After lengthy talks with Mr Blair the Chancellor has instigated a root-and-branch review of all Whitehall spending designed to reset Labour’s priorities for the next ten years.
Its conclusion and announcement in 2007, coinciding with Mr Blair’s anniversary of ten years as Prime Minister, could provide an obvious opportunity for Mr Blair to give up the reins, senior ministers said.
But the growing pressures on Mr Brown to avoid tax rises was underlined as he announced that all departments would be asked to justify their budgets from scratch and suddenly moved the goalposts to ensure that he does not break his “golden” financial rule in the imminent future.
He lengthened the period of the current economic cycle during which he has to balance his budget by the two years between 1997 and 1999, giving him more than £13 billion extra to play with, prompting accusations from the Conservatives that he was “cheating” and “cooking the books”.
Mr Brown announced that the next three-year allocation of spending would be announced in 2007 rather than next year as planned, and that the figures for the current three-year period would remain unchanged.
But in the meantime he is to undertake the second “comprehensive spending review” of Labour’s period in office.

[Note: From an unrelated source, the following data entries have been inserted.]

DFT results

With PET-OMat-S (machine-learned potential), we obtain for the (101) surface of Zr4CoGa (P4/mcc) (6.2 Å film) a γ_surf of 1.5 J m-2.
With r²SCAN, we obtain for the neutral point defect Ti(Cu) (9-fold site) in Ti3Cu4Si2 (No. 189) (27-atom supercell) a mean radial shift ⟨Δr⟩ of the defect's first neighbours (negative if inward) of 0.063 angstrom and a max. displacement of host atoms of 0.107 angstrom.
With PET-OMat-S (machine-learned potential), we obtain for RhNiGe (F-43m) a volume of 15 Å^3/atom.
Calculations on the (11-20) surface of In2TeSe (R-3m) (8.5 Å film) with HSE yield a calculated VBM–CBM gap of 0.0 eV.
Calculations on the (010) surface of BeZnTe2 (Pna21) (12.4 Å film) with HSE12 yield an EA of 2.8 eV.
With PBEsol+D3(BJ), we obtain for the neutral point defect Vac(As) in B3P2As (No. 156) (relative to the pure elements, supercell of 24 atoms) (remark: doubtful: it includes the strain energy of another functional's geometry) a ΔEf of 5.2 eV.
With MVS, we obtain for ScMoB2 (Amm2) a density of states N(E) averaged over approximately EF ± 0.2 eV of 0.339 states/eV per atom and a mean carrier speed at the Fermi energy of 4.801 10⁵ m/s.
With GGA-PBEsol, we obtain for the (101) surface of Sr3Co2O4Cl2 (I4/mmm) (11.4 Å film) (remark: doubtful) a density of states N(E) averaged over approximately EF ± 0.2 eV of 0.540 states/eV per atom.
With GGA-PBEsol, we obtain for ordered In0.5GaAl0.5Se3 (No. 15) a volume of 24 Å^3/atom.
With r2SCAN+D3(BJ)-ATM, we obtain for a nanosheet of BiIn2Sb3Te9 (No. 8) (1-layer) (remark: doubtful: it includes the strain energy of another functional's geometry) a heat of formation of -0.2 eV atom⁻¹.
With WC+SOC, we obtain for a (001) film of YScSb2 (about 8 Å thick ({110} on the underlying cubic axes), with Bi for the outermost Sb) a density of states N(E) averaged over approximately EF ± 0.2 eV of 0.431 states/eV per atom.
Calculations on Ti3Zn3N (Fd-3m) with SevenNet-l3i5 (machine-learned potential) yield a heat of formation of -0.8 eV atom⁻¹.
Calculations on a sheet of Hf3Zr2S5Se5 (Cm) (2 layers) with sX-LDA (remark: doubtful) yield an ionization potential (IP) of 6.4 eV.
Calculations on a (100) slab of CaIrSn (No. 129) (11.0 Å thick) with LDA yield a density of states N(E) averaged over approximately EF ± 0.2 eV of 0.559 states/eV per atom.
Calculations on Ga5N3SeS2 (No. 25) with HSE (remark: doubtful: it includes the strain energy of another functional's geometry) yield a mixing enthalpy with respect to Pmm2 Ga5N3Se3 and Pmm2 Ga5N3S3 of -9.823 meV/atom.
Calculations on a (10-10) film of Na3Ba3As2Bi (about 7 Å thick (on the ordered crystal's own axes), with Sr for the outermost Ba) with GGA-PBEsol (remark: doubtful: the gap is so narrow that the bands may be crossed or inverted) yield a calculated VBM–CBM gap of 0.1 eV.
With HSE, we obtain for Ti3Zn2Ga (No. 65) (remark: doubtful: it includes the strain energy of another functional's geometry) a heat of formation of -0.3 eV atom⁻¹.
With HISS, we obtain for Zr6RhSn (Pm-3) a density of states N(E) averaged over approximately EF ± 0.4 eV of 0.788 states/eV per atom.
Calculations on SrCa5Se6 (P-62m) with GGA-PBEsol yield a volume of 26 Å^3/atom.
With BEEF-vdW, we obtain for a neutral Ru-on-Ti antisite (site 2 of 4) in Ti3Ru2 (P4/mmm) (40-atom cell) a density of states N(E) averaged over approximately EF ± 0.4 eV of 0.607 states/eV per atom.
Calculations on the neutral point defect Ru(i) in La2RuSi (No. 160) (relative to the pure elements, supercell of 28 atoms) with HSE (remark: doubtful: it includes the strain energy of another functional's geometry) yield a ΔEf of 0.1 eV.
Calculations on the (10-10) surface of ScTiNi (P-62m) (3.6 Å film) with PBEsol+SOC yield a work function of 3.0 eV.
Calculations on a (111) slab of Ca8Rh (No. 225) (12.7 Å thick) with MGGAC yield a work function of 2.9 eV.
With HISS, we obtain for a neutral Cl vacancy in a sheet of CoCl3 (32-atom cell) a calculated largest energy gap near the Fermi level of 1.945 eV, a calculated highest occupied to lowest unoccupied eigenvalue gap of 1.171 eV, a M_tot per cell of 3 μ_B and a largest on-site spin moment of 2.199 μ_B.
Calculations on a (101) slab of V5WRu4 (No. 123) (11.7 Å thick) with LDA yield a density of states N(E) averaged over approximately EF ± 0.2 eV of 1.092 states/eV per atom.
With HSE, we obtain for Nb9Pd25Ge2 (Immm) (middle pair) a density of states N(E) averaged over approximately EF ± 0.4 eV of 0.378 states/eV per atom.
Calculations on the (100) surface of AgAlO2 (Pna21) (13.4 Å film) with r²SCAN yield an EA of 4.6 eV.
Calculations on a nanosheet of TiSnS3Se (No. 8) (1-layer) with HSE06+D3(BJ) (remark: doubtful) yield an ionization potential (IP) of 6.7 eV.
With HISS, we obtain for the point defect Zr(Ta) (site 2 of 4) in Ta4WTiC6 (No. 156) (1 out of 16) a density of states N(E) averaged over approximately EF ± 0.4 eV of 0.233 states/eV per atom.
Calculations on a (110) slab of inverse Heusler Fe2CoGe (6.0 Å thick) with r2SCAN+rVV10 yield a total magnetic moment per atom of 1.7 μB/atom.
With MS0, we obtain for a (0001) slab of Au3Ag (No. 194) (9.6 Å thick) a γ_surf of 0.8 J m-2.
With r²SCAN, we obtain for the neutral point defect H(i) in RbYIn2Cl6 (No. 146) (30-atom supercell) a M_tot per cell of 1 μ_B and a largest on-site spin moment of 0.263 μ_B.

With r2SCAN with HSE06 band edges, we obtain for Fe_Sc in ScAlN₂ [Pmc2₁] (at the chemical potential limit most favorable to the defect) a formation energy (charge +3, Fermi level at VBM) of -0.89 eV, a formation energy (charge +2, Fermi level at VBM) of -0.88 eV, a formation energy (charge +1, Fermi level at VBM) of -0.37 eV, a formation energy (charge 0, Fermi level at VBM) of 0.55 eV, a formation energy (charge -1, Fermi level at VBM) of 3.52 eV and a formation energy (charge -2, Fermi level at VBM) of 7.58 eV. Calculations on O vacancy in Ba3Sc(CO3)F7 [Cmcm] (site 8g at 0.1 0.59 0.25) with r2SCAN with HSE06 band edges (remark: further charges may be stable) yield a number of unpaired electrons in the +2 charge state of 0.00, a number of unpaired electrons in the +1 charge state of 1, a number of unpaired electrons in the 0 charge state of 0.00, a number of unpaired electrons in the -1 charge state of 1 and a number of unpaired electrons in the -2 charge state of 0.00. Calculations on the (011) surface of InAl4Sb5 [Imm2] (ending in half a plane of Al over Sb and In and, on the other side, ending in half a plane of Al over Sb) with r2SCAN+rVV10 yield an averaged surface energy E_surf of 0.90 J/m² and a directionally averaged mean tensile surface stress f of 0.9 N/m. With DFT-r2SCAN, we obtain for the Ba₂Mg(BO₃)₂(011̄8) surface [R3̄m] (terminated by 2 O, with B beneath) an O surface-atom displacement along the outward normal, referenced to the slab center of -0.36 angstrom. With DFT-r2SCAN, we obtain for the K₂SrCu(NO₂)₆(100) surface [Fmmm] (terminated by a half layer of K₂O₄, with N beneath) a K surface-atom displacement along the outward normal, referenced to the slab center of -0.37 angstrom and an O surface-atom displacement along the outward normal, referenced to the slab center of -0.01 angstrom. With DFT-r2SCAN, we obtain for a Lu_Hf-Al_Hf pair in monoclinic HfO₂ (remark: the host may rearrange around Al_Hf–Lu_Hf(0)) a metastable acceptor ionization energy (0/1-) of 0.28 eV. Calculations on the BaCoP₂O₇(001) surface [P1̄] (BaO-terminated, with PO₂ beneath) with r2SCAN+U yield a m_loc of the uppermost Co sites of 2.57 μB. With DFT-r2SCAN, we obtain for a chemically disordered alloy of AgAl₀.₃₇₅Ga₀.₆₂₅Se₂ [I4̄2d] a volume per atom of 24.8 A^3/atom. With r2SCAN+U, we obtain for the AgNiF₅(100) surface [C2/c] (F-terminated, with F and AgNiF beneath, from the bulk band edges) an E_vac − E_CBM of 7.77 eV. With DFT-r2SCAN, we obtain for the KCuAlF₆(010) surface [Pnma] (terminated by a half layer of F, with a half layer of AlF₂, a half layer of F and KCuF₂ beneath, from the bulk band edges) an ionization potential of 7.81 eV. Calculations on the InGaN₂(110) surface [I4̄2d] (N-terminated, with InGa beneath, from the bulk band edges) with DFT-HSE06 yield an ionization potential of 6.03 eV. Calculations on Ca vacancy in CaGa2Se4 [Fddd] (site 8b at 0.12 0.12 0.62) with r2SCAN with HSE06 band edges yield a zero-phonon line energy E_ZPL for capture of an electron by the defect with charge -1 of 2.25 eV, a reorganization energy for electron capture by the q = -1 defect of 0.38 eV, a ⟨ħω⟩ (e⁻ capture, initial q = -1) of 21 meV, a lower limit on the Huang–Rhys factor for electron capture by a center of charge -1 of 18.4, a classical barrier height E_b for radiationless electron capture at defect charge -1 of 2.29 eV and a vertical emission energy for radiative electron capture by the -1 state of 1.87 eV. With DFT-HSE06, we obtain for the CaVO₂(213̄4) surface [R3̄m] (CaVO₂-terminated, with CaVO₂ beneath, from the bulk band edges) an ionization potential of 2.79 eV. With DFT-r2SCAN, we obtain for the (105) surface of Li2TaO3 [Immm] (ending in Li over O) a work function of 1.70 eV. Calculations on V_Cd in HgCd₂Te₃ [Cmc2₁] (at the chemical potential limit most favorable to the defect) with r2SCAN+rVV10 with HSE06 band edges (remark: further charges may be stable) yield a formation energy with the Fermi level at midgap of 1.01 eV. With r2SCAN with HSE06 band edges, we obtain for V_As in marrite (AgPbAsS₃) a full width at half maximum of the emission band at 300 K for electron capture at charge 0 of 0.33 eV. With DFT-r2SCAN, we obtain for the antiperovskite Co₄N(110) surface (terminated by a half layer of Co₂N, with 2 Co beneath) a work function of 4.44 eV. Calculations on the Zr₄O(0001) surface [R3̄] (terminated by a half layer of O, with 3 Zr, O, 3 Zr and O beneath and, on the other side, terminated by a half layer of O, with 3 Zr and 3 Zr beneath) with DFT-r2SCAN yield an averaged surface energy E_surf of 1.82 J/m² and a directionally averaged mean tensile surface stress f of 0.8 N/m. With r2SCAN on a learned potential's paths, we obtain for migration of the Be vacancy in BeAs₂ [C2/c] (path: the easiest that leads in all three directions) an energy barrier for 3D migration of 2.20 eV. Calculations on Re on Mo's site in 2H-MoSe2 [P63/mmc] with DFT-HSE06 (remark: The perfect crystal gains by a distortion that a defect or a carrier set off in another calculation, so it is probably unstable at 0 K, and these numbers are for the undistorted form) yield an ε(1+/0) − E_v of 0.93 eV and a donor ionization energy (1+/0) of 0.55 eV. With r2SCAN with HSE06 band edges, we obtain for Liᵢ in LiAsF₆ [R3̄] (remark: further charges may be stable) a zero-phonon line for hole capture in charge state 0 of 6.42 eV, an E_rel (h⁺ capture at q = 0) of 2.39 eV, a mean phonon energy E_ph for capture of a hole by the 0 charge state of 64 meV, a lower-bound Huang-Rhys factor for capture of a hole by the defect with charge 0 of 37.5, a classical activation barrier to radiationless hole capture at a centre of charge 0 of 1.70 eV and a free-to-bound emission peak (radiative hole capture, initial q = 0) of 4.03 eV. With DFT-r2SCAN, we obtain for the Mg₁₃Al₁₄(310) surface [Im3̄m] (Mg-terminated, with Mg₂Al₂ beneath) a mean in-plane tensile surface stress of 0.9 N/m. Calculations on the (110) surface of YBO2Te [Cmc21] (ending in Te over Y) with DFT-r2SCAN yield a mean in-plane tensile surface stress of 0.4 N/m. Calculations on migration of the Co vacancy in Co₂SiO₄ [Pnma] (ion charge: 2, path: the easiest that leads in all three directions) with r2SCAN+U on a learned potential's paths yield an energy barrier for 3D migration of 1.27 eV. With DFT-HSE06, we obtain for the LaRhF₆(011̄2) surface [R3̄] (F-terminated, with 2 F beneath, from the bulk band edges) an ionization potential of 7.72 eV. With DFT-r2SCAN, we obtain for a self-trapped electron in BaTe4O9 [C2/c] an energy gain of the trapped state over the delocalized state of 1.04 eV, a depth of the level below the bottom of the conduction band of 2.74 eV, a lattice distortion energy of 1.70 eV and a migration barrier of 0.43 eV. Calculations on Hᵢ in Ag₂Ti₄O₉ [C2/m] with DFT-HSE06 yield an ε(1+/0) − E_v of 2.42 eV, a donor ionization energy (1+/0) of 0.76 eV, an acceptor ionization energy (0/1-) of 3.04 eV and an E_c − ε(0/1-) of 0.13 eV. Calculations on the BaCu₂Te₂(001) surface [Pnma] (Ba-terminated, with Te beneath) with r2SCAN+rVV10 yield a Ba surface-atom displacement along the outward normal, referenced to the slab center of -0.23 angstrom. With DFT-HSE06, we obtain for the trirutile-type MgTa₂O₆(100) surface (terminated by 3 O, with MgTa₂ beneath, from the bulk band edges) an E_vac − E_CBM of 4.62 eV. With DFT-r2SCAN, we obtain for the Ca₃Ga₂P₄(100) surface [C2/c] (Ga-terminated, with P beneath) a surface LUMO depth below the bulk conduction band minimum of 0.15 eV and a mean in-plane tensile surface stress of 0.8 N/m. With r2SCAN+rVV10 with HSE06 band edges, we obtain for Mg_Na in K₆Na₃GaSb₄ [P6₃/mmc] (at the chemical potential limit most favorable to the defect) (remark: further charges may be stable) a formation energy (charge +1, Fermi level at VBM) of -0.15 eV and a formation energy (charge -1, Fermi level at VBM) of 2.94 eV. Calculations on Ni2FePdO6 [R3] with DFT-r2SCAN yield a spin polarisation at the Fermi level of -99 %.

It will amount to a complete reexamination of where the Government spends its money, aimed at ensuring that the available cash goes to the areas which Mr Blair and Mr Brown deem to be its priorities for what one aide called yesterday “new Labour’s second decade”.
Officials are already pointing to extra spending to cope with the growth of the elderly population, more money to go towards science and research to meet the challenges from India and China, housing and transport. As a result spending or waste in other areas will have to be cut. The review will be conducted over the next 12 months with major announcements in July 2006.
Mr Brown’s announcement in the spring of 2007 is being seen by senior ministers as the obvious staging post at which Mr Blair could initiate a Brown succession. Aides say that he will work closely with the Chancellor on the review. This would enable Mr Blair to put his stamp on the next stage of Labour’s journey while having ensured the much-trumpeted “orderly succession” to Mr Brown.
The move reflects the relative changes in Mr Blair’s and Mr Brown’s political fortunes since the election. Immediately afterwards some Labour MPs were calling for Mr Blair’s head because of the sharp fall in his majority. But he has recovered fast with the demise of the European constitution, his crucial role in London’s successful Olympic bid, and the way he has handled the London bombings. Mr Brown has faced criticism over tax credits, the risk of being dragged into the Railtrack row, and constant questioning over his economic forecasts.
George Osborne, the Shadow Chancellor, said Mr Brown had demolished his reputation for fiscal prudence and would not stave off the need to raise taxes. He called for the creation of an independent committee to determine the start and end dates of the economic cycle. “The Iron Chancellor has become the cheating Chancellor. Today’s manoeuvre destroys the credibility of the the golden rule. He has fiddled the figures. It is like giving someone a straitjacket and then also giving them the keys to release the straitjacket. The fact is that he is referee in the game that he is playing.”
CBI chief economist Ian McCafferty said that the Chancellor was simply delaying difficult decisions on tackling the “structural deficit” on the public finances.Peter Spencer, of the independent Ernst & Young ITEM Club, said that the change to the golden rule calculations showed how easy it was to manipulate. “With the Chancellor effectively acting as judge, jury and executioner, it was always going to be hard to secure a conviction under the golden rule in this cycle.”